## Task to complete
Give back exactly the lines of the material below that start at the line containing "[DFT (PBEsol)] RuIr6Ag3" and end at the line containing "[WC] CeSn (space", and no others.

## Source material

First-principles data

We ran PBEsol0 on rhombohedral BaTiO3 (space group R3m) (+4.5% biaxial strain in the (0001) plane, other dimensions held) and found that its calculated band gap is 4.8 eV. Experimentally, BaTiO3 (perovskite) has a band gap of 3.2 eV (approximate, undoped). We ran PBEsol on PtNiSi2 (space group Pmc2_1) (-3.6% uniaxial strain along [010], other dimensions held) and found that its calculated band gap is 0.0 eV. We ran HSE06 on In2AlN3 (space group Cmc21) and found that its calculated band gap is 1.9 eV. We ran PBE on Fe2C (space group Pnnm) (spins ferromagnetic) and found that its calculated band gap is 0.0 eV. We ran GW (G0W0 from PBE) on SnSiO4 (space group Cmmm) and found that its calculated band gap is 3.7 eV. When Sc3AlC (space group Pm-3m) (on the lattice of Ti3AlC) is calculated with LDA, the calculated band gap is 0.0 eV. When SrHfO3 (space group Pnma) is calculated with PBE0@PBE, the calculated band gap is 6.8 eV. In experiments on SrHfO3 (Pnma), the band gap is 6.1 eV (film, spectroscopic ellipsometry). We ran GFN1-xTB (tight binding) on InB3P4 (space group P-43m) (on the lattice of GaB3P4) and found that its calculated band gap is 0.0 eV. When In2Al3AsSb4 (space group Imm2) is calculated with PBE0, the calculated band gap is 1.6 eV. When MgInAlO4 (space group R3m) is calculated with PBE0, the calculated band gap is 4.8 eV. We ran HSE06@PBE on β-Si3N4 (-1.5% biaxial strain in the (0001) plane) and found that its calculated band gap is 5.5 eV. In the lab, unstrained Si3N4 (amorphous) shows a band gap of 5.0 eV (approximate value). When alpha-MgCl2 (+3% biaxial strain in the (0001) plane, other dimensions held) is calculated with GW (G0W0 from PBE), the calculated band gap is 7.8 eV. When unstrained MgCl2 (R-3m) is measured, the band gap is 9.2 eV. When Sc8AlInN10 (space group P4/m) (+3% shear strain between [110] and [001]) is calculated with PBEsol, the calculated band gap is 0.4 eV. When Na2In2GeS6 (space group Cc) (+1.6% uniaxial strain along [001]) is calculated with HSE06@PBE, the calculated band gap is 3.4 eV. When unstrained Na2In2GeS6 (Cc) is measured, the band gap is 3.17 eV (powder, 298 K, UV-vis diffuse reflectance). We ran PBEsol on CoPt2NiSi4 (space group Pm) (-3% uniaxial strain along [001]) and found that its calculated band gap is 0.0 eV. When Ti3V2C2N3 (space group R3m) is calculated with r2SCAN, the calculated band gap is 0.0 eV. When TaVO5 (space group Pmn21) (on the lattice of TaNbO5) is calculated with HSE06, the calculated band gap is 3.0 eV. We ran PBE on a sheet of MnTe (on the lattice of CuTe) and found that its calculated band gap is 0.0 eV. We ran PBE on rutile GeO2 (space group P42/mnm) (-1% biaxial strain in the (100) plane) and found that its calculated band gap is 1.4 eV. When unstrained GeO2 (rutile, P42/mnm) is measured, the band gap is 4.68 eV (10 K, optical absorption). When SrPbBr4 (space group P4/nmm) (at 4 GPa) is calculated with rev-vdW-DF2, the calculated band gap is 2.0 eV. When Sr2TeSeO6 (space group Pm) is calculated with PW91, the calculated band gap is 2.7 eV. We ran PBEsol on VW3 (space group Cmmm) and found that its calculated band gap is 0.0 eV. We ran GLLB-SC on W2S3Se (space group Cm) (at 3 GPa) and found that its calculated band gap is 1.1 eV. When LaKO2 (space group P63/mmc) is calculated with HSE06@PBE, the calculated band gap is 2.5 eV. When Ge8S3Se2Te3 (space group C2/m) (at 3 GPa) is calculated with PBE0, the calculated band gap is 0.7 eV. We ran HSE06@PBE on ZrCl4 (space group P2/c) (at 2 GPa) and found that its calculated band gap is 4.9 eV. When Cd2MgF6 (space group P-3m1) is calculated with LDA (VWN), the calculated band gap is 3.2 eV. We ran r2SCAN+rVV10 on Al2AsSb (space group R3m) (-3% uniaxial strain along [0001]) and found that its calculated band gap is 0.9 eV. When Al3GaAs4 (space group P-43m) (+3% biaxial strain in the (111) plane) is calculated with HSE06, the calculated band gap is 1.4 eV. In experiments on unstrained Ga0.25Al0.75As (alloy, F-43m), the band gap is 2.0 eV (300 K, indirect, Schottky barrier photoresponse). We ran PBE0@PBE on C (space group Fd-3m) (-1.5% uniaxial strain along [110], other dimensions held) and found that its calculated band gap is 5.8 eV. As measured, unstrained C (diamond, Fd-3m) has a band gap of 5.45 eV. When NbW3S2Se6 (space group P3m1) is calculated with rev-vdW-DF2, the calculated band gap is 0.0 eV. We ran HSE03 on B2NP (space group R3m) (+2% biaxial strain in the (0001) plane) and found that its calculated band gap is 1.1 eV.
==
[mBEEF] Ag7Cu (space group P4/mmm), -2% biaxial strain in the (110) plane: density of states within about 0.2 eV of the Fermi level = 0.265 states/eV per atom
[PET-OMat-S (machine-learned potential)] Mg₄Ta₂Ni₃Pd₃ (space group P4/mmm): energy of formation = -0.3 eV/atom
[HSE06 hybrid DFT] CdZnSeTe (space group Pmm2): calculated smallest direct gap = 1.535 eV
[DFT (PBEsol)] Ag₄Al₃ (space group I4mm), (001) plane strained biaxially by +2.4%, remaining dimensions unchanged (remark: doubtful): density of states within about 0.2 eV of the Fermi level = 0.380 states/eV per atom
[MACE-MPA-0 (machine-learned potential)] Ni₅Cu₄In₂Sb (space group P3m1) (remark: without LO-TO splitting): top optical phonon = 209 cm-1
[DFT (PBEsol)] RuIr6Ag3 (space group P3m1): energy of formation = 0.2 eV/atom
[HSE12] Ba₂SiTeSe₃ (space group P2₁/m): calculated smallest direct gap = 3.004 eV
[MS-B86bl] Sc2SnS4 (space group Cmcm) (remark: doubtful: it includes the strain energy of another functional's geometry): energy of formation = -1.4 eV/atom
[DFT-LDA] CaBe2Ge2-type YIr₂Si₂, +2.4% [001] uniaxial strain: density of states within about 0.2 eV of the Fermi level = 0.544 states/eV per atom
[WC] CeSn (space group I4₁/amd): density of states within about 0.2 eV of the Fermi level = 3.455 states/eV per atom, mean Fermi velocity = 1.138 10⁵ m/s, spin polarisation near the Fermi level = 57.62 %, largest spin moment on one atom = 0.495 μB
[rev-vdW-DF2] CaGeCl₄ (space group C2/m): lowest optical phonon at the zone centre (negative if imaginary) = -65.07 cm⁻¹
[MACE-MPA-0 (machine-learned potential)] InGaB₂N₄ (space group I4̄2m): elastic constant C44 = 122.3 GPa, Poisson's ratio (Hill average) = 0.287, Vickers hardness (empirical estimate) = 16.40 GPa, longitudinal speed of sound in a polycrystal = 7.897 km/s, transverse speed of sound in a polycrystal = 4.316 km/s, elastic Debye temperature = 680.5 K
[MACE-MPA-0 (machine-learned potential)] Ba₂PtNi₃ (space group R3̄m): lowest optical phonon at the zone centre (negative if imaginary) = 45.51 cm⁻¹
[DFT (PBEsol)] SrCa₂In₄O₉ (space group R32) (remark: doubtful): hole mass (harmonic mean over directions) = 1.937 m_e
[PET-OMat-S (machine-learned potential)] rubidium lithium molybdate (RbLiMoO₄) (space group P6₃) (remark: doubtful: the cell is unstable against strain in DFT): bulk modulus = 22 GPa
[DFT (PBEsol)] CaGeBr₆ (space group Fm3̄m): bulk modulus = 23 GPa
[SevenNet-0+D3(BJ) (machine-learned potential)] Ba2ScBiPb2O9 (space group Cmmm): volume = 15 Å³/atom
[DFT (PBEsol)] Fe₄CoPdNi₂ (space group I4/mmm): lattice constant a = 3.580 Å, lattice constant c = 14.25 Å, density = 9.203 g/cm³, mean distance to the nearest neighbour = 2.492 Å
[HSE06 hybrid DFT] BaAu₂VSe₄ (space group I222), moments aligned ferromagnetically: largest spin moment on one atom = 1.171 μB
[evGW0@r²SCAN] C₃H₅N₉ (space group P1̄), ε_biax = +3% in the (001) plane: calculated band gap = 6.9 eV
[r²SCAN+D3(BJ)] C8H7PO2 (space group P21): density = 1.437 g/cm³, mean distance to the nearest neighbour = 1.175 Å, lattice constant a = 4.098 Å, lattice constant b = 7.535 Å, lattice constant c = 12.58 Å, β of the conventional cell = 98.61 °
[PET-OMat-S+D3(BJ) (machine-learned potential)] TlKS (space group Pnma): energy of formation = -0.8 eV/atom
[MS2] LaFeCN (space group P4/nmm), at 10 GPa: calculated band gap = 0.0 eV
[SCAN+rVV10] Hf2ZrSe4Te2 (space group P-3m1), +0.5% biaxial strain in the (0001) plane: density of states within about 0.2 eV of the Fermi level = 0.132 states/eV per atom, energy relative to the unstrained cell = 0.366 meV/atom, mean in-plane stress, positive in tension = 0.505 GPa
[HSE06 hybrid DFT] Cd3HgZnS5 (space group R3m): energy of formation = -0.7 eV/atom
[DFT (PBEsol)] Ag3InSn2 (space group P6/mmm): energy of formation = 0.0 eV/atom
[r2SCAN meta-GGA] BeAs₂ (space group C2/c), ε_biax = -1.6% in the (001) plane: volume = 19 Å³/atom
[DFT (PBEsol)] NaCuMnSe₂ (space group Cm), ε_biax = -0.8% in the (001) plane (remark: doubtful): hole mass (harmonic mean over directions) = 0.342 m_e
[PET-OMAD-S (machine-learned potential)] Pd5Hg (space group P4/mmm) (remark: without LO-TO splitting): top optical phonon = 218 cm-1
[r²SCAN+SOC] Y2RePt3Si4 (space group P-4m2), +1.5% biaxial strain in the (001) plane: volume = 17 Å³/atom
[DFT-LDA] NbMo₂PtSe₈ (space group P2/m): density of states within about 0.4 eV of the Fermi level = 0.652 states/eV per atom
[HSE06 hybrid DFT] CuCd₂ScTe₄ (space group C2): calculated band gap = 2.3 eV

## Result of this task
[DFT (PBEsol)] RuIr6Ag3 (space group P3m1): energy of formation = 0.2 eV/atom
[HSE12] Ba₂SiTeSe₃ (space group P2₁/m): calculated smallest direct gap = 3.004 eV
[MS-B86bl] Sc2SnS4 (space group Cmcm) (remark: doubtful: it includes the strain energy of another functional's geometry): energy of formation = -1.4 eV/atom
[DFT-LDA] CaBe2Ge2-type YIr₂Si₂, +2.4% [001] uniaxial strain: density of states within about 0.2 eV of the Fermi level = 0.544 states/eV per atom
[WC] CeSn (space group I4₁/amd): density of states within about 0.2 eV of the Fermi level = 3.455 states/eV per atom, mean Fermi velocity = 1.138 10⁵ m/s, spin polarisation near the Fermi level = 57.62 %, largest spin moment on one atom = 0.495 μB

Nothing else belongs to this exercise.